The design of a driver fatigue monitoring system based on deep learning is based on the detection of driver behavior characteristics, using the object detection algorithm YOLOv5. It determines whether the driver under detection is in a state of fatigue driving danger using the PERCLOS fatigue algorithm. The overall design can be divided into hardware design and software design. The hardware design uses Jetson Nano as the central intelligent computing platform, Intel RealSense D435i as the image sensor for capturing driver facial data, and uses a buzzer for early warning; the software design involves transplanting the improved YOLOv5 onto the system platform to process the obtained images to determine whether the driver is in a state of fatigue. At the same time, a visual interface for system operation is developed using Qt Designer, which displays the monitored images and results in real-time on this interface to enhance the warning effect. The overall design of the fatigue driving monitoring system is shown in Figure 1.
1. Hardware Design
The monitoring system needs to first collect facial data of the driver through a camera, input it into the intelligent computing platform, and then send the determined fatigue state warning information to the buzzer for warning the driver of dangerous driving behavior. The hardware design process is shown in Figure 2.
2. System Development Platform
The constructed driver fatigue driving behavior monitoring system platform needs to be installed in the left front central control area of the motor vehicle driving position or in front of the driver’s seat of the current complete machine factory. Given the scene requirements for vehicle-mounted equipment, the monitoring system platform designed in this paper needs to meet the characteristics of small size, large detection range, and fast real-time detection speed. After determining these characteristics, this paper chose NVIDIA Jetson Nano when determining the research architecture. As shown in Figure 3, (a) is its front view, and (b) is the back circuit diagram.
NVIDIA RealSense D435i is a low-cost, small-sized, high-performance deep intelligent computing platform. Jetson Nano can adapt to various deep learning frameworks such as TensorFlow, PyTorch, Caffe, Caffe2, Keras, and MXNet. Among them, JetPack 4.2 SDK provides a running environment for Jetson Nano and supports libraries such as cuDNN7.3 and TensorRT. It has good compatibility with commonly used frameworks for deep learning, making it easy to deploy deep learning models onto the Jetson Nano platform. The CUDA architecture can be used for computer vision, providing real-time detection and inference analysis classification capabilities, accelerating the high-performance operation of the model. It has rich peripheral devices, uses a quad-core 64-bit ARM CPU and a 128-core integrated NVIDIA GPU, providing 472 GFLOPS of computing performance for embedded designers and other researchers; it is equipped with 4GB LPDDR4 memory, using efficient, low-power packaging, with two power modes of 5W and 10W; it has 4 high-speed USB3.0 ports, a MIPI CSI-2 camera connector, HDMI2.0, DisplayPort1.3, M.2 Key-E module, MicroSD card slot, 40-pin GPIO header, and Gigabit Ethernet. The parameter configuration of the Jetson Nano development kit is shown in Table 1.

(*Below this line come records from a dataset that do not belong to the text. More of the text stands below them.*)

CaO9V4 [P4/n, tetragonal] by r2SCAN+U (remark: the magnetic order is undecided) -> magnetization M 0.0 μB/atom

Calculated properties

When a surface O atom (bonded to H and Si, and to Hf of the adsorbate; level with the adsorbate-free surface's top heavy atom) beside the adsorbed product of the step O-Hf(OMe)3* + H2S → O-Hf(OMe)2(SH)* + MeOH (earlier: Hf(OMe)4 monomer binds at O-H and loses OMe as MeOH) on α-cristobalite SiO2(101) surface with 4.9 single silanol groups per nm² (adsorbed at a surface density of 0.61 × 10¹⁴ per cm²) is calculated with r2SCAN ΔSCF on r2SCAN+rVV10 geometries (remark: its lab check passed, but had no case like this; the product may have lower forms), the O 1s core ionization energy (relative to the vacuum level of the surface with no adsorbate, calibrated using one experimental peak) is 539.38 eV, the oxygen 1s core-electron binding energy shift (ΔCEBE) from the same level in the substrate is 1.40 eV, the initial-state contribution to the O 1s core-level shift relative to the substrate peak is 1.25 eV and the final-state contribution to the O 1s core-level shift relative to the substrate peak is 0.15 eV. We ran r²SCAN on a Zn atom (bonded to 5 O; 2.83 Å from the defect) at an O vacancy (charge +2; the missing O was bonded to 1 In, 1 Ga and 1 Zn; nearest metals Zn at 2.3 Å, Zn at 2.8 Å, Ga at 3.0 Å, Ga at 3.0 Å and In at 3.2 Å) in amorphous InGaZnO4 (cooled at 3 K/ps) (remark: not checked against measurements; a learned potential made the glass; without the cell's charged background, about 0.2 eV higher per unit of positive charge; with the core hole its sign may differ) and found that its initial-state Zn 1s binding energy relative to the average for zinc in the defect-free film is 0.21 eV and its Zn 1s binding energy shift in the initial-state approximation, relative to the same atom without the defect is 0.03 eV.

DFT results

According to DFT-HSE06, NaCaSiO3(OH) [P21] has a calculated bandgap energy of 6.29 eV.
According to DFT-HSE06, MnMoO4 (manganese molybdate) [F-43m] has a calculated bandgap energy of 4.15 eV.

Computed values

crystal & space group & case & theory & result & experiment \\
\hline
orthorhombic ordered Ba$_{0.5}$Ca$_{0.5}$HfO$_{3}$ & #44 & - & WC & calculated E$_{g}$ 4.02 eV & - \\
tetragonal intermetallic Th$_{2}$Pd & #140 & - & DFT (PBEsol) & stiffness matrix element C33 118.6 GPa; stiffness matrix element C44 28.96 GPa; VRH Poisson's ratio 0.382; polycrystalline longitudinal elastic wave velocity v$_{l}$ 3.177 km/s; transverse elastic wave velocity in the polycrystal 1.391 km/s; Debye characteristic temperature from elastic data 158.9 K & - \\
cubic NaH (sodium hydride) & #225 & - & DFT (PBEsol) & average volume per atom 13.7 A^3/atom & volume 14.53 Å³/atom (diffraction) \\
monoclinic GeSSe & #9 & -1% uniaxial strain along [001] & PET-OMAD-S (machine-learned potential) & average volume per atom 25.0 A^3/atom & - \\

Calculated properties

Mg6O7Zn in #166, uniaxial strain ∥ [0001]: -0.8% by DFT-PBE => mean transverse strain 0.139 %
ordered SnSe1.25S0.75 in #8, +2% equibiaxial strain in (010) by PET-MAD-S 1.6 (machine-learned potential) => energy relative to the unstrained cell 5.121 meV/atom, mean in-plane stress, positive in tension 1.578 GPa
BiBr6Cs2Li in #225, uniaxial strain ∥ [111]: -1% by DFT-PBEsol => static permittivity 16.0
BaCaMgO6Te in #216 by DFT-PBEsol => theoretical band gap 2.40 eV
In4NPSb2 in #25 by PET-OMat-S (machine-learned potential) => lowest optical phonon at the zone centre (negative if imaginary) 32.17 cm⁻¹
Fe3Mn2 in #69, -1.2% equibiaxial strain in (001) by MEAM (force field) => volume 11.8 Å³ per atom
CuGaW2O8 in P2, +1.5% biaxial strain in the (001) plane by PET-MAD-S 1.6+D3(BJ) (machine-learned potential) => energy relative to the unstrained cell 3.282 meV/atom, mean in-plane stress, positive in tension 3.199 GPa
beta-silicon nitride, P63/m starting geometry by DFT-PBE (remark: without LO-TO splitting) => top optical phonon 1027 cm⁻¹ [expt.: highest zone-centre phonon 1045 cm⁻¹ (beta, ceramic, 300 K, micro-Raman)]
TaAs in P-6m2 by DFT-PBEsol => density of states within about 0.2 eV of the Fermi level 0.141 states/eV per atom
2H delafossite copper indium oxide by DFT-PBE => theoretical band gap 0.38 eV
W2Mo2S5Se3, sheet, +3.6% uniaxial strain in its plane, at right angles to a shortest lattice vector by DFT-PBEsol => mean electron mass 0.38 electron masses
GaAl3N4 in Cc by DFT-r2SCAN => density 4.030 g/cm³, mean distance to the nearest neighbour 1.892 Å, lattice constant a 6.248 Å, lattice constant b 10.82 Å, lattice constant c 5.927 Å, β of the conventional cell 121.8 °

r²SCAN run on BaPb(CN2)2 (R-3m) finished: cell volume per atom = 19 Å^3/atom
r²SCAN+rVV10 run on BiLi2O2I (Pmm2) finished: calculated direct gap Eg^dir = 2.60 eV
HSE run on GaCuSi2P4 (I-42m) finished: calculated band gap Eg = 1.2 eV
r²SCAN run on Ba4Rb2Si2O9 (I4/m) finished: net magnetization = 0.0 Bohr magnetons per atom
r²SCAN+U run on Cr3FeCu4O8 (R-3m) finished: E_form = -1.6 eV atom⁻¹
GGA-PBE run on Ti2BO4 (Fd-3m) finished: cell volume per atom = 9 Å^3/atom
r²SCAN+rVV10 run on PbCa2Cl6 (R-3m) finished: calculated density = 3.23 g/cm^3, E_compound − E_competing phases = 59 meV atom⁻¹, atomisation energy per atom = 4.01 eV atom⁻¹
r²SCAN run on SrRhF7 (P21) finished: calculated density = 3.91 g/cm^3, E_compound − E_competing phases = 17 meV atom⁻¹, atomisation energy per atom = 3.96 eV atom⁻¹
r²SCAN+U run on Ba4CoO5 (P4/nmm) finished: maximum on-site magnetic moment = 2.52 Bohr magnetons, saturation magnetization = 0.18 T
r²SCAN+rVV10 run on FeCrO4H2 (Pm) finished: calculated density = 4.05 g/cm^3, E_compound − E_competing phases = 44 meV atom⁻¹, atomisation energy per atom = 4.78 eV atom⁻¹
GGA-PBE run on Bi3Ba2 (Pmmm) finished: net magnetization = 0.0 Bohr magnetons per atom
r²SCAN run on rhodium germanide (RhGe) (P6_3/mmc) finished: bulk modulus B0 = 178 GPa
PBEsol+DMFT at 600 K run on MnF3 (C2/c), double counting: following, kelvin: 600 finished: DMFT magnetic-ion character of the band-edge states (lesser of the two edge values, 0 if there is no gap or a broad band defines it) = 79 %
r²SCAN run on InPd2KTe4 (I-42m) finished: E_form = -0.4 eV atom⁻¹
r²SCAN+D4 run on trichloroisocyanuric acid (C3O3N3Cl3) (Cm) finished: E_latt = 102.0 kJ mol⁻¹, E_latt (no dispersion correction) = 59.0 kJ mol⁻¹
r²SCAN run on Cs2ScRe(CN)6 (Fm-3m) finished: calculated density = 3.48 g/cm^3, E_compound − E_competing phases = -46 meV atom⁻¹, atomisation energy per atom = 5.99 eV atom⁻¹
r²SCAN+U run on lithium chromium oxide (LiCrO2) (I4_1/amd) finished: cell volume per atom = 9 Å^3/atom; vs experimental value: LiCrO2 (R-3m): volume 8.76 Å³/atom (diffraction)
HSE run on PbF3 (P4_2/mcm) finished: calculated direct gap Eg^dir = 3.21 eV
HSE06 with spin-orbit coupling run on alpha-sodium antimony disulfide finished: calculated band gap Eg = 1.4 eV; vs experimental value: optical gap 1.73 eV (at room temperature, by diffuse reflectance, on a powder)
HSE run on K2YBiSe4 (P2/m) finished: calculated direct gap Eg^dir = 2.58 eV
r²SCAN+rVV10 run on SnMgNa2Se4 (P2/c) finished: E_form = -1.1 eV atom⁻¹
optB86b-vdW run on PdCs3Br (Cmcm) (remark: the crystal is unstable) finished: ΔE for Br(s) release = 3.34 eV per Br atom
r²SCAN+rVV10 run on PtTe (R-3m) finished: calculated density = 11.26 g/cm^3, atomisation energy per atom = 4.53 eV atom⁻¹, DOS at EF = 0.493 per eV per atom
r²SCAN+U run on Li2VO6As (Pna2_1) finished: cell volume per atom = 11 Å^3/atom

Calculated properties

Q: What does r2SCAN+rVV10 give for BaAg2SnAs (space group I4mm)?
A: The Vzz at the Ba nucleus is 1.28 ×10²¹ V/m², the barium electric field gradient (EFG) asymmetry parameter is 0.00, the size of the Ba NMR quadrupolar coupling CQ is 7.28 MHz, the maximum barium nuclear quadrupole resonance (NQR) frequency is 3.64 MHz, the Vzz at the Ag nucleus is -1.82 ×10²¹ V/m² and the silver electric field gradient (EFG) asymmetry parameter is 0.53.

Compound & Symmetry & Case & Theory & Remark & Result \\
\hline
ScAlGe & Cmcm & (100) surface, 9.8 Å film & HSE06 & - & density of states within about 0.2 eV of the Fermi energy 0.333 states/eV per atom \\
M-type GdTaO4 & C2/c & Pb substituting for Ta, 1 in 4 & MS1 & doubtful: it includes the strain energy of another functional's geometry & substitutional energy 9.54 eV \\
YCu$_{4}$ (001) & I4/mmm & 8.9 Å slab & PBEsol & - & density of states within about 0.2 eV of the Fermi energy 0.561 states/eV per atom \\
ZrNi6Ge6 & P-31m & Ga substituting for Ge (site 2 of 3), 1 in 18 & LDA & doubtful: it includes the strain energy of another functional's geometry & substitutional energy -0.46 eV \\
SrAl12 & C2/m & Zn substituting for Al (site 3 of 3), 1 in 24 & BEEF-vdW & doubtful: it includes the strain energy of another functional's geometry & substitutional energy -0.02 eV \\
MgGa2GeO6 & C2/c & - & HSEsol & - & theoretical band gap E$_{g}$ 4.02 eV \\
TeO3 & P6322 & Nb substituting for Te, 1 in 12 & PBEsol & - & substitutional energy -5.07 eV \\
Zr2Ti3NbN6 & Pmm2 & neutral Zr vacancy (site 2 of 2), 48-atom cell, from the pure elements & r2SCAN & - & E$_{form}$ 3.14 eV \\
Sr2ZnO3 & C2/c & (001) surface, 5.9 Å film & HSE06 & - & theoretical band gap E$_{g}$ 3.18 eV \\
ScSbSe$_{2}$Te & Cm & free-standing 2D crystal, 2-layer slab & HISS+SOC & doubtful & ionization energy 4.15 eV \\
lithium nitrate (LiNO3) & C2/c, monoclinic & Cl incorporated on the O sublattice, 1 out of 18 & PBE0@PBE & - & theoretical widest DOS gap near the Fermi level E$_{F}$ 3.312 eV; theoretical energy separation between the highest filled and lowest empty states 3.312 eV; cell spin magnetic moment 1 μ_B; largest atomic spin magnetic moment 0.181 μ_B \\
α-CTa2 & P-3m1 & (11-20) surface, 4.6 Å film & r2SCAN & - & work function φ 3.63 eV \\
Ni$_{2}$Cu$_{4}$Al & R3m & - & r2SCAN & - & theoretical band gap E$_{g}$ 0.00 eV \\
Rh$_{2}$CoAl$_{3}$ (101) & P4/mmm & 11.1 Å slab & HSE06 & - & net magnetic moment μ 0.14 μ_B/atom \\
2H-tungsten ditelluride & - & Se$_{\mathrm{W}}$ center, 5.56% Se-doped & r2SCAN+rVV10 & - & cell parameter a 3.565 Å; c lattice constant 14.15 Å; mean dopant-site bond length (CN = 6) 2.748 Å; per-atom volume change ΔV/V$_{0}$ 1.060 % \\
Y2ScIn3Se6 & C2/m & (010) surface, 18.0 Å film & HSE06 & - & theoretical minimum direct band gap 1.432 eV \\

{"compound": "H/Si(100)-(2×1) with H-Si-Si-H dimers", "system": "etch step (*Si)2(*SiH)SiCl + HF(g) → (*Si)2SiClF + *SiH2 (HF breaking the Si-Si dimer bond), periodic slab with a lateral area of 1.18 nm²", "method": "transition-state theory on rev-vdW-DF2//r²SCAN+rVV10", "remark": "r2SCAN+rVV10 missed its lab check on barriers", "log10 of the reaction rate per free site in s⁻¹ from the gas phase at 1 Torr and 25 °C": -16.7, "log10 of the reaction rate per free site in s⁻¹ from the gas phase at 1 Torr and 250 °C": -8.2, "log10 of the reaction rate per free site in s⁻¹ from the gas phase at 1 Torr and 600 °C": -3.5, "log10 of the rate constant in s⁻¹ for reaction from the adsorbed state at 25 °C": -12.0, "log10 of the rate constant in s⁻¹ for reaction from the adsorbed state at 250 °C": -1.5, "log10 of the rate constant in s⁻¹ for reaction from the adsorbed state at 600 °C": 4.2}
{"compound": "am-SiO2 with 4.1 F per nm² of surface", "system": "ligand transfer F* + Hacac → acac* + HF, which hands acac to a top Si atom (originally bonded to 3 O and 1 F), lateral cell area of 1.45 nm²", "method": "transition-state theory on ωB97M-V//r²SCAN+rVV10 with a CCSD(T) cluster correction", "remark": "r2SCAN+rVV10 missed its lab check on barriers; a higher saddle may lie on the way; one patch of a glass that a learned potential made", "log10 of the reaction rate per free site (s⁻¹) from the gas at 1 Torr and 150 °C": -7.0, "log10 of the reaction rate per free site (s⁻¹) from the gas at 1 Torr and 250 °C": -5.8, "log10 of the reaction rate per free site (s⁻¹) from the gas at 1 Torr and 350 °C": -4.9, "log10 of the rate constant (s⁻¹) from the adsorbed state at 150 °C": -2.4, "log10 of the rate constant (s⁻¹) from the adsorbed state at 250 °C": 0.3, "log10 of the rate constant (s⁻¹) from the adsorbed state at 350 °C": 2.1}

Computed values

Calculations on the perovskite phase of SrZrO₃ ((001) film at +3% biaxial strain, space group Pnma, pseudocubic axes a ≤ b) with LDA (remark: not checked against measurements) yield a lattice constant a of 4.177 Å, a lattice constant b of 4.177 Å, a lattice constant c of 3.977 Å, a volume per formula unit of 69.39 Å³ and a mean bond angle at the anions that join octahedra of 155.3 degrees.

Calculated properties

crystal; space group; functional; result
IrLaP2; R-3m, no. 166; DFT (r2SCAN); "interband ε2 (3 eV) 16; interband ε2 (5 eV) 11"
AlCLa2Y; P4/mmm, no. 123; DFT (r2SCAN); "interband ε2 (0.5 eV) 30; interband ε2 (0.75 eV) 25; interband ε2 (1 eV) 22; interband ε2 (1.25 eV) 22; interband ε2 (1.5 eV) 22; interband ε2 (2 eV) 20"
Y6Pd5Cu; Cmmm; DFT (r2SCAN); "interband ε2 (0.5 eV) 28; interband ε2 (0.75 eV) 9.6; interband ε2 (1 eV) 6.5; interband ε2 (1.25 eV) 8.2; interband ε2 (1.5 eV) 10; interband ε2 (2 eV) 8.4"
AsNi6Te2; I4mm, no. 107; DFT (r2SCAN); "interband ε2 (3 eV) 9.5; interband ε2 (5 eV) 7.2"
Al2Pt8Zr; Immm, no. 71; DFT (r2SCAN); "interband ε2 (0.5 eV) 72; interband ε2 (0.75 eV) 39; interband ε2 (1 eV) 30; interband ε2 (1.25 eV) 29; interband ε2 (1.5 eV) 31; interband ε2 (2 eV) 25"
ordered Hf0.5Ti0.5Si; Pmn2_1, no. 31; DFT (r2SCAN); "interband ε2 (0.5 eV) 71; interband ε2 (0.75 eV) 47; interband ε2 (1 eV) 38; interband ε2 (1.25 eV) 31; interband ε2 (1.5 eV) 26; interband ε2 (2 eV) 18"
Pr3Zn11; Immm, no. 71; DFT (r2SCAN); "interband ε2 (0.5 eV) 79; interband ε2 (0.75 eV) 51; interband ε2 (1 eV) 44; interband ε2 (1.25 eV) 35; interband ε2 (1.5 eV) 31; interband ε2 (2 eV) 22"
In2Zr; Pnma, no. 62; DFT (r2SCAN); "interband ε2 (3 eV) 19; interband ε2 (5 eV) 11"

3. Facial Image Acquisition Sensor
Given that this fatigue driving monitoring system platform has certain requirements for the pixel quality of captured facial images and video streams, after research and comparison, the Intel RealSense D435i camera was selected, as shown in Figure 4. The RealSense D435i has significant advantages in high-speed data collection and information processing, and is based on the Ubuntu environment, using algorithms written in Python to accelerate the processing speed of information data. It is equipped with a 20 million pixel RGB camera and a 3D sensor, with parameter configuration shown in Table 2. This camera has a global shutter that can capture small state changes of target objects and can operate indoors and outdoors. The field of view is 85×58 degrees. It uses a central infrared dot matrix projector to project a static infrared pattern to increase the texture details of low-texture scenes, ensuring that the monitoring system designed in this paper meets the accuracy requirements for detection under actual road conditions. The infrared projector meets the safety requirements of Class 1 laser under normal operating conditions, and uses a 28-nanometer process RealSense D4 vision processor to process image data from the D435i stereo camera in real-time, thus outputting full HD RGB data for the monitoring system. Additionally, it is equipped with a discrete image signal processor to perform scaling adjustments and other processing on the images obtained from the color sensor, compensating for inaccuracies in the lens and sensor, providing better image quality. The processed color images are transmitted to the vision processor D4. This camera detects the distance to objects within the field of view (FOV) by emitting randomly focused infrared (IR) dots and records this pattern with the left and right infrared cameras.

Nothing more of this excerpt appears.